We're also learning how to create the conditions in school systems that encourage the development of more of these high-performing schools. Ravitch discounts my examples of the progress made in places like New York City (where fourth graders are a full year ahead of where they were a decade ago based on national assessments and the graduation rate has risen a full 15 points in just five years) and New Orleans (where the percentage of students meeting state standards has doubled in the past 4 years). But anyone who claims we haven't seen meaningful change in the public schools in New York City and New Orleans has not been spending time in those schools. Parents who have children today in the low-income communities of those cities have very different prospects for their children than they would have had a decade ago.

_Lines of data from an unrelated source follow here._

Surrogate-model predictions

1. amorphous Si–Mg–O–N (27.4 at.% Si, 14.1 at.% Mg, 38.1 at.% O and 20.5 at.% N): ML-r²SCAN+rVV10 (remark: a learned potential made the glass) mass per unit volume 2.81 g/cm³
2. amorphous Si70Mo18Mg12 oxide: ML-r²SCAN+rVV10 (remark: a learned potential made the glass) mass per unit volume 2.87 g/cm³
3. amorphous BiZrSbSe (atomic ratio Bi:Zr:Sb:Se = 30:17:36:17): ML-r²SCAN+rVV10 (remark: a learned potential made the glass) mass per unit volume 6.91 g/cm³
4. amorphous Ta19.8Si10.2O70: ML-r²SCAN+rVV10 (remark: a learned potential made the glass) mass per unit volume 5.72 g/cm³
5. amorphous Si60Mn23Mg10Ni7 oxide: ML-r²SCAN+rVV10 (remark: a learned potential made the glass) mass per unit volume 2.99 g/cm³
6. amorphous B16.3Si14.8Al5.9O63: ML-r²SCAN+rVV10 (remark: a learned potential made the glass) mass per unit volume 2.10 g/cm³
7. amorphous GeTeS (atomic ratio Ge:Te:S = 11:37:52): ML-r²SCAN+rVV10 (remark: a learned potential made the glass) mass per unit volume 3.93 g/cm³
8. a-In<sub>2</sub>O<sub>3</sub>-SnO<sub>2</sub>-GeO<sub>2</sub> (molar ratio 51.5:24.2:24.2): ML-r²SCAN+rVV10 (remark: a learned potential made the glass) mass per unit volume 6.48 g/cm³
9. amorphous P43N20Pd26Ti11: ML-r²SCAN (remark: a learned potential made the glass) mass per unit volume 5.16 g/cm³
10. amorphous Si25P4.3Al2Y2O66.7: ML-r²SCAN+rVV10 (remark: a learned potential made the glass) mass per unit volume 2.43 g/cm³
11. amorphous Mg17.1Si9.8In9.8Zn6O57.4: ML-r²SCAN+rVV10 (remark: a learned potential made the glass) mass per unit volume 4.26 g/cm³
12. amorphous Si–P–O–N (28.8 at.% Si, 5.9 at.% P, 50.9 at.% O and 14.4 at.% N): ML-r²SCAN+rVV10 (remark: a learned potential made the glass) mass per unit volume 2.45 g/cm³
13. amorphous Bi21.8La10.5Zn9.6O58.1: ML-r²SCAN+rVV10 (remark: a learned potential made the glass) mass per unit volume 7.34 g/cm³
14. amorphous Zn39Si35Ni26 oxide: ML-r²SCAN+rVV10 (remark: a learned potential made the glass) mass per unit volume 4.09 g/cm³
15. amorphous NbGeSbSe (atomic ratio Nb:Ge:Sb:Se = 76:5:14:5): ML-r²SCAN+rVV10 (remark: a learned potential made the glass) mass per unit volume 7.98 g/cm³
16. amorphous Si20.8Y14Al1.1O64.2: ML-r²SCAN+rVV10 (remark: a learned potential made the glass) mass per unit volume 3.58 g/cm³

# A fitted model's guesses for possibly hypothetical materials

## C₈H₆Br₂CuN₂ in C2/m, #12
ML-DFT (r2SCAN) results
clamped-ion permittivity ε_∞ computed with the r2SCAN functional: 3.7

## LiNdGeO4 in Pnma
ML-DFT (r2SCAN) results
high-frequency dielectric constant ε_∞: 3.3

## Cu2CdGeTe2S2 in C2
ML-DFT (r2SCAN) results
high-frequency dielectric constant ε_∞: 11

## AlSbO4 in Cmmm
ML-r2SCANh results
high-frequency dielectric constant ε_∞: 3.6

## K6GeI2O4 in P1
ML-DFT (r2SCAN) results
high-frequency dielectric constant ε_∞: 2.7

## silver indium tungsten oxide (AgInW₂O₈) in C2/m, #12
ML-r2SCANh results
high-frequency dielectric constant ε_∞: 4.3

## F6 Ni1 Rb1 Sb1 in P3, #143
ML-r2SCAN+U and HSE06 results
high-frequency dielectric constant ε_∞: 2.4

## Pb2ZnO2I2 in C2/m
ML-HSE06, on the structure from r2SCAN+rVV10 results
electronic contribution to the relative permittivity at the HSE06 level: 5.6

## Zn3SeS2 in Cc
ML-DFT (r2SCAN) results
high-frequency dielectric constant ε_∞: 5.8

## C2 Gd4 In1 O12 Ru1 Se2 in P1̄, #2
ML-hybrid DFT (HSE06) results
high-frequency dielectric constant ε_∞: 4.3

## O6 Sb3 Y1 in P2₁/m, #11
ML-r2SCAN and r2SCAN+rVV10 results
high-frequency dielectric constant ε_∞: 4.9

## DyHfF7 in P21
ML-DFT (r2SCAN) results
clamped-ion permittivity ε_∞ computed with the r2SCAN functional: 2.2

Crystal; Symmetry; Method; Result
orthorhombic Nd2CuSbTe5; Pnma; ML-r2SCAN+rVV10; static dielectric constant κ 38.6
tetragonal CaSc2Ga9; P4/mmm; ML-r2SCAN meta-GGA; shear modulus of elasticity 37.8 GPa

{"formula": "non-crystalline As₄₉Se₃₃Te₁₈", "xc": "ML-r²SCAN+rVV10", "remark": "a learned potential made the glass", "formation energy [eV/atom]": 0.04}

Ravitch is also wrong to suggest that Teach For America corps members aren't effective. A significant body of rigorous research shows that they are more effective than other beginning teachers and, on average, equally or more effective than veteran teachers. Still, I am the first to admit -- as I do in my book -- that "the bell curve of effectiveness within our corps is still too wide" and "our teachers are still not, on average, changing the trajectory of their students."

I'm not arrogant enough to think, as Ravitch claims, that Teach For America corps members are going to fix this problem during two years of teaching. Ending educational inequality is going to require systemic change and a long-term, sustained effort. There are no shortcuts and no silver bullets. At the core of the solution will be leadership -- people who will pursue bold change as teachers, principals, and district leaders, and who will work to shape a supportive policy and community environment as political leaders, policy makers, and advocates. More often than not, the most effective leaders have been shaped by teaching successfully in high needs classrooms. Because of their experience, they know that it is possible for low-income children to achieve on an absolute scale and understand what we need to do to allow them to fulfill their potential.

Teach For America is working hard to be one significant source of the leadership we need. More than two-thirds of our 24,000 alumni are working full-time in education. Although few of them intended to enter the field at all before their involvement with Teach For America, today a third of them are teaching, 600 are serving as principals, and many others are working as district leaders. Of the remaining third of our alumni, half have jobs related to low-income communities or schools, and only three percent are working in the private sector -- hardly the "corporate" stereotype Ravitch is so fond of perpetuating. This growing alumni force is working, together with many other dedicated teachers and leaders across the country, to fundamentally change things for the better.

We know we don't have all the answers. Far from "scorning seniority and experience," we seek it out and know we have much to learn from veteran teachers and education leaders. Indeed, we yearn for a more collaborative effort and a more open public discussion about how to ensure that the children growing up facing the immense challenges of poverty gain the opportunities they deserve.

I'm happy to admit that I'm a hopeless optimist. There is too much unproductive cynicism in the dialogue about education reform today. Pieces like Ravitch's -- which completely misrepresent the views and disparage the efforts of those who are working incredibly hard to have an impact -- don't help. Now that there's more concrete evidence than ever before that it is possible to give our nation's most disadvantaged children an excellent education, we have a moral imperative to step up, immerse ourselves in the lessons from their success, and act on them with urgency.